I went to the Apple store this week to buy a new MacBook. It’s important that I mention that I’ve been a PC user for, oh, more years than I maybe want to own up to. So why convert to a Mac? Well, a number of reasons having to do with technology, but all the Mac fans I know also spoke of the great customer experience at the Apple store.
I left the Apple store without making a purchase, even though I had gone there to buy, and found exactly what I wanted. Call it stubborness, but on principal, I did not want to pay $100 extra for a black MacBook that was identical in every other respect to a white MacBook. I discovered this pricing oddity by accident, and when I talked to a sales person, he admitted it didn’t make sense. I asked if someone might be able to give me a $100 discount (on what was going to be an approx. $2,000 purchase). He said he’d get the manager for me, and after a bit of a delay, the manager came apologizing for my having to wait.
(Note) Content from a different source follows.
First-principles data

Task: estimate the r2SCAN on HSE06 geometries result for a B atom occupying a Mg lattice site in MgO in Fm-3m (charge 0, spin 1/2, about C3v symmetry, nucleus: O with 5 Mg at 1.96 to 2.06 Å, 2.76 Å from the atom with the most spin, mean of 3 alike) (remark: in a test radical the isotropic part was over 25% off the all-electron value).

But could she solve the problem for me? No. The reason I’d have to pay $100 more for the identical configuration on a black MacBook was — because it was black.
That was not the kind of customer experience I had been hoping for that day, and I came back empty-handed. Yes, I spent at least $100 worth of my time being stubborn, and that doesn’t make good business sense. But did it make good business sense for Apple management to insist that a black case is worth more than a white one?